In rotary machining, cutting tools are generally designed as axisymmetric structures to ensure dynamic balance. Traditional longitudinal–bending composite ultrasonic vibration horns with single-source excitation feature non-axisymmetric configurations due to the eccentric placement of mass blocks. Owing to the significant mass eccentricity, such horns cannot achieve dynamic balance merely by adjusting counterweight holes. As a result, these longitudinal–bending composite vibration horns are unsuitable for application in rotary ultrasonic vibration-assisted grinding (RUVAG) systems. However, various non-axisymmetric structures, such as those resembling cam-crank mechanisms, have been successfully utilized in rotary motion. These configurations achieve dynamic balance through ingenious structural designs and strategic spatial distribution. Inspired by this principle, a novel design was proposed to enable longitudinal–bending composite vibration in a non-axisymmetric horn structure, while simultaneously satisfying the dynamic balancing requirements during rotation. By integrating dynamic balancing theory with wave theory, the horn structure was mathematically modeled and optimized through finite element analysis. Experimental investigations were conducted to validate the vibration performance of the horn and to evaluate the effects of cam geometry and ultrasonic generator power on its vibration behavior.

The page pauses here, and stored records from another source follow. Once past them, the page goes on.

Computed values

1. tetragonal ScTaO4 (scandium orthotantalate) (I-4m2, tetragonal): r2SCAN V/N 13.2 Å³ per atom
2. Sc6Pd16Sn7 (Fm-3m): r2SCAN V/N 18.3 Å³ per atom
3. Sn16OTe15 (Im-3m): HSEsol V/N 29.7 Å³ per atom
4. Lu3HfV4O12 (P21/m): r2SCAN+U V/N 10.9 Å³ per atom
5. hexagonal ArXe35 (P-6m2, hexagonal): rev-vdW-DF2 V/N 59.6 Å³ per atom
6. rhombohedral TaHfB4 (R3m, rhombohedral): r2SCAN V/N 9.7 Å³ per atom
7. tetragonal TaHf2Ba4O10 (I4/mmm, tetragonal): r2SCAN V/N 15.2 Å³ per atom
8. Sc2Ti6WN9 (R3m): r2SCAN V/N 9.9 Å³ per atom
9. trigonal Cr3Al7Te14 (P3, trigonal): r2SCAN+rVV10 V/N 30.1 Å³ per atom
10. orthorhombic Ni4SiO6 (Pmma, orthorhombic): r2SCAN+U V/N 9.5 Å³ per atom
11. triclinic Ta4Ru4La3Sr5O24 (P1, triclinic): r2SCAN V/N 12.7 Å³ per atom
12. rhombohedral Co8AgLi7C32O32 (R3m, rhombohedral): r2SCAN V/N 17.2 Å³ per atom
13. trigonal SbSeCl (P-3, trigonal), no spin: r2SCAN+D4 V/N 28.9 Å³ per atom
14. YNi2Cu3 (Imm2): PBEsol V/N 13.4 Å³ per atom
15. orthorhombic Al4CoBa (Pmma, orthorhombic): r2SCAN V/N 20.5 Å³ per atom
16. NaSnP (P63mc): r2SCAN+rVV10 V/N 25.1 Å³ per atom
17. monoclinic Ga2SeS (C2/c, monoclinic): HSE06 V/N 26.0 Å³ per atom
18. NaTaPd5 (P4/mmm): r2SCAN V/N 18.6 Å³ per atom
19. tetragonal Ir8Hf2CsSb2 (P4/mmm, tetragonal): r2SCAN V/N 20.1 Å³ per atom
20. monoclinic Bi3Ba8SbSe2 (C2, monoclinic): r2SCAN V/N 40.8 Å³ per atom
21. PbSe2O5 (P21/c): r2SCAN+rVV10 V/N 15.3 Å³ per atom [experiment: volume = 15.58 Å³/atom (295 K, diffraction)]
22. monoclinic BaTi2O5 (BT2) (C2, monoclinic): PBEsol V/N 12.5 Å³ per atom [experiment: volume = 12.70 Å³/atom (293 K, diffraction)]
23. monoclinic ZrAcO2N (Pc, monoclinic): r2SCAN V/N 14.8 Å³ per atom
24. orthorhombic NiPbO2 (Imma, orthorhombic): r2SCAN V/N 13.3 Å³ per atom
25. Ba2TaVO6 (I4/mmm): PBE0 V/N 13.2 Å³ per atom
26. tetragonal CuLiO (I4/mmm, tetragonal): r2SCAN V/N 11.2 Å³ per atom [experiment: volume = 11.50 Å³/atom (diffraction)]
27. trigonal NiAs2O6 (P-31m, trigonal): r2SCAN V/N 9.7 Å³ per atom
28. orthorhombic Sn7Hf3O20 (Cmmm, orthorhombic): r2SCAN V/N 12.2 Å³ per atom
29. triclinic Cd3Sb2O6 (P-1, triclinic): r2SCAN V/N 16.1 Å³ per atom
30. Hf2Ta6N9 (P-6m2): r2SCAN V/N 12.2 Å³ per atom
31. hexagonal Nb3Ba5O13 (P63/m, hexagonal): r2SCAN V/N 19.3 Å³ per atom
32. TlPbY15Ni15O56 (R-3m): r2SCAN+U V/N 10.9 Å³ per atom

Computed values

crystal; space group; method; unscreened Drude plasma energy [eV]; lowest bare plasma energy over all polarisations [eV]; plasmonic figure of merit −ε′/ε″ at 633 nm; opaque-surface solar absorptance α_sol [%]; light transmittance τ_v of a 10 nm layer [%]; width of the hyperbolic region [eV]
MoRhPt; I4mm; r2SCAN; 6.85; 4.30; 0.37; 27; 11; 0.00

Computed values

According to DFT (PBEsol), Mg₂PbHg₉S₆Te₆ (Cm, no. 8) has a calculated band-gap energy of 0.00 eV.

First-principles data

Task: estimate the PBE result for Y$_{2}$ScIn$_{3}$ (P-3m1).
Answer: energy above competing phases 22 meV/atom

Q: What does r2SCAN+rVV10 give for K$_{2}$Ni$_{4}$GeP$_{3}$ (Pm)?
A: The energy above competing phases is 18 meV/atom and the states at Fermi level is 0.28 per eV per atom.

Task: estimate the r2SCAN result for CsCuPdF$_{6}$ (C2/c).
Answer: energy above competing phases 14 meV/atom

Task: estimate the PBE result for Ge$_{4}$Te$_{2}$SeS (P1).
Answer: energy above competing phases 24 meV/atom

Q: What does r2SCAN+rVV10 give for V$_{5}$F$_{12}$ (P-1)?
A: The energy above competing phases is 17 meV/atom and the states at Fermi level is 0.47 per eV per atom.

Task: estimate the PBE result for CsCuHfSe$_{3}$ (Cmcm).
Answer: energy above competing phases -54 meV/atom

Q: What does r2SCAN give for AgAsTeO6 (P312)?
A: The energy above competing phases is -26 meV/atom.

Q: What does r2SCAN+rVV10 give for CsNaAg$_{2}$Te$_{2}$ (P-6m2)?
A: The energy above competing phases is 45 meV/atom.

Task: estimate the r2SCAN result for LiMnAuAl (F-43m).
Answer: energy above competing phases 9 meV/atom and states at Fermi level 0.16 per eV per atom

Q: What does r2SCAN+rVV10 give for Si$_{2}$O$_{3}$(OH)$_{2}$·2H$_{2}$O (Cc)?
A: The energy above competing phases is 33 meV/atom.

Task: estimate the r2SCAN+rVV10 result for Rb$_{2}$AgTaS$_{4}$ (Fddd).
Answer: energy above competing phases -10 meV/atom

Q: What does r2SCAN+rVV10 give for Cd$_{13}$Sb$_{10}$ (P-1)?
A: The energy above competing phases is 12 meV/atom.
Computed values

When tetragonal BeAg₂TiSe₄ in No. 82 (at 1 GPa) is calculated with r2SCAN meta-GGA, the static dielectric constant ε_0 is 12.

crystal & case & theory & remark & out-of-plane polarization in the film's middle as a share of the bulk's [%] \\
\hline
a shorted capacitor of polar (Pca21) Hf0.5Zr0.5O2 (001) between Rh(001) electrodes & 8 cation planes thick, ordered alloy, fcc Rh strained to fit the film, abrupt single-domain model, polarization counted from cubic fluorite & r²SCAN+rVV10 & not checked against measurements; the electrode is strained by up to 6.2%; an electrode reconstructed & 112 \\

DFT results

tetragonal Au₄Nb (space group I4/mmm, tetragonal) / r²SCAN / volume 17.5 Å³ per atom
orthorhombic FeMo₃ (space group Cmmm, orthorhombic) / r²SCAN / volume 14.8 Å³ per atom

Crystal & System & Method & Remark & Quadrupole coupling C_Q of ¹¹⁵In [MHz] & Field-gradient asymmetry η \\
\hline
amorphous form of InGaZnO$_4$ & In atom (bonded to 4 O and 1 H; to 5 O without the defect; 2.00 Å from the defect) at an O vacancy holding one H (charge +1; as H on metal; the missing O was bonded to 2 In and 1 Ga; nearest metals Ga at 1.9 Å, In at 2.1 Å, In at 2.7 Å, In at 3.5 Å and In at 3.6 Å) & r²SCAN & such values missed their lab check, which had only other elements; a learned potential made the glass; the sign means little, as η is near 1 & -133 & 0.97 \\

{"compound": "dissociation of adsorbed N₂H₄ into adsorbed NH₂NH and H on F-precovered Mo(110) (7.1 F atoms per nm²)", "system": "slab cell with a surface area of 1.12 nm²", "method": "harmonic transition-state theory on rev-vdW-DF2", "remark": "this method missed its lab check on clean surfaces' barriers; the layer rearranges into a higher form than its reference, and a lower one may exist; any barrier to entering the layer is left out", "log10 γ (reaction probability per gas-phase collision with the surface, no blocking by the layer, 300 °C)": 0.0}
{"compound": "reaction Rh(acac)(cod)* → Rh(cyclo[CH2CH2CHCHCH2CHCHCH])(acac)* + H* on Rh(111) precovered with 2.5 CH3 per nm²", "system": "1.57 nm² cell, acac: acetylacetonate, cod: 1,5-cyclooctadiene", "method": "harmonic transition-state theory on r²SCAN+rVV10//rev-vdW-DF2", "remark": "the same calculation in rev-vdW-DF2 missed its lab check on clean surfaces' barriers; the search may have missed a lower arrangement of the layer; any barrier to entering the layer is left out; the slab's lower magnetic state isn't used; may be too fast, as any rise to the separated fragments isn't counted", "log10 γ (reaction probability per gas-phase collision with the surface, no blocking by the layer, 300 °C)": 0.0}
{"compound": "dissociation of adsorbed SiH₄ into adsorbed SiH₃ and H on Si-precovered Ru(0001) (11.8 Si atoms per nm²)", "system": "slab cell with a surface area of 1.02 nm²", "method": "harmonic transition-state theory on optB88-vdW//rev-vdW-DF2", "remark": "the same calculation in rev-vdW-DF2 missed its lab check on clean surfaces' barriers; the layer has a lower arrangement that the search missed", "log10 of the fraction of gas-phase collisions with the surface that lead to reaction at 300 °C": -2.3}
{"compound": "O₂* dissociation to 2 O* on the Ir(111) surface covered with 1.9 EtCp per nm²", "system": "slab cell with a surface area of 1.61 nm²", "method": "harmonic transition-state theory on optB88-vdW//rev-vdW-DF2", "remark": "the same calculation in rev-vdW-DF2 missed its lab check on clean surfaces' barriers; any barrier to entering the layer is left out", "log10 γ (reaction probability per gas-phase collision with the surface, no blocking by the layer, 300 °C)": 0.0}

Calculated properties

Q: What does Stillinger-Weber (force field) give for rhombohedral Hg5STe4 (R3m) (remark: without LO-TO splitting)?
A: The highest-frequency Γ mode without LO–TO splitting is 312 cm⁻¹.

Task: estimate the PET-OMat-S (machine-learned potential) result for orthorhombic TlBiW2O6 (Pmm2) (remark: without LO-TO splitting).
Answer: highest-frequency Γ mode without LO–TO splitting 621 cm⁻¹

Measurements on unstrained BaTiO3 (tetragonal perovskite, P4mm) find a highest zone-centre phonon of 520 cm⁻¹ (powder, 300 K, Raman spectroscopy).
Task: estimate the rigid-ion Morse (force field) result for tetragonal BaTiO3 ((001) biaxial strain, ε∥ = +1.5%, ε⊥ = 0) (remark: doubtful; without LO-TO splitting).
Answer: highest-frequency Γ mode without LO–TO splitting 623 cm⁻¹

Task: estimate the PBEsol result for cubic CoGe (Pm-3m) (remark: without LO-TO splitting).
Answer: highest-frequency Γ mode without LO–TO splitting 179 cm⁻¹

Task: estimate the PBE result for Sn2ZnS2Se (P3m1) (remark: without LO-TO splitting).
Answer: highest-frequency Γ mode without LO–TO splitting 327 cm⁻¹

Q: What does PBE give for monoclinic Sn2CSi5 (Cm) (remark: without LO-TO splitting)?
A: The highest-frequency Γ mode without LO–TO splitting is 546 cm⁻¹.

Q: What does Stillinger-Weber (force field) give for an isolated sheet of WMoSe4 (biaxial in-plane strain ε = +4%) (remark: without LO-TO splitting)?
A: The highest-frequency Γ mode without LO–TO splitting is 392 cm⁻¹.

As measured, unstrained GaSb (zinc blende, F-43m) has a highest zone-centre phonon of 225.6 cm⁻¹ (Raman scattering).
Task: estimate the PBEsol result for wurtzite GaSb (uniaxial strain ε = -1.5% along [0001]) (remark: without LO-TO splitting).
Answer: highest-frequency Γ mode without LO–TO splitting 224 cm⁻¹

Q: What does PBEsol give for rhombohedral MgSnCSe (R3m) (uniaxial strain ε = -2.4% along [11-20]) (remark: without LO-TO splitting)?
A: The highest-frequency Γ mode without LO–TO splitting is 636 cm⁻¹.

Q: What does EAM (force field) give for L12 AuCu3 (Pm-3m) (uniaxial strain ε = +2% along [001]) (remark: without LO-TO splitting)?
A: The highest-frequency Γ mode without LO–TO splitting is 229 cm⁻¹.

Task: estimate the SevenNet-0 (machine-learned potential) result for monoclinic Ir2PtNiSi4 (Pm) (remark: without LO-TO splitting).
Answer: highest-frequency Γ mode without LO–TO splitting 367 cm⁻¹

Experiment gives unstrained C (P63/mmc) a highest zone-centre phonon of 1338 cm⁻¹ (polycrystal, UV Raman).
Q: What does GFN1-xTB (tight binding) give for graphite (C) (P6_3/mmc) (+3.38% [1-100]/[11-20] shear strain) (remark: without LO-TO splitting)?
A: The highest-frequency Γ mode without LO–TO splitting is 1516 cm⁻¹.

In the present study, two cam-profile horns with distinct geometric dimensions were designed and manufactured. The experimentally measured resonant frequencies were 21,640 Hz and 21,517 Hz, exhibiting relative errors of 0.478 % and 0.728 %, respectively, when compared to the simulated results. The measured longitudinal vibration amplitudes were 1.74 μm and 5.14 μm, while the corresponding bending amplitudes were 0.24 μm and 2.89 μm. The relative errors between the experimental and simulated amplitudes were 7.15 %, 8.86 %, 11.11 %, and 13.77 %, respectively. Experimental results demonstrate that the cam dimensions of the cam-profile horn significantly influence both longitudinal and bending vibration amplitudes. Specifically, increasing the cam ratio leads to enhanced vibration amplitudes. Moreover, elevating the output power of the ultrasonic generator further amplifies both modes of vibration. The proposed cam-profile horn exhibits superior vibration performance and precise amplitude controllable capability.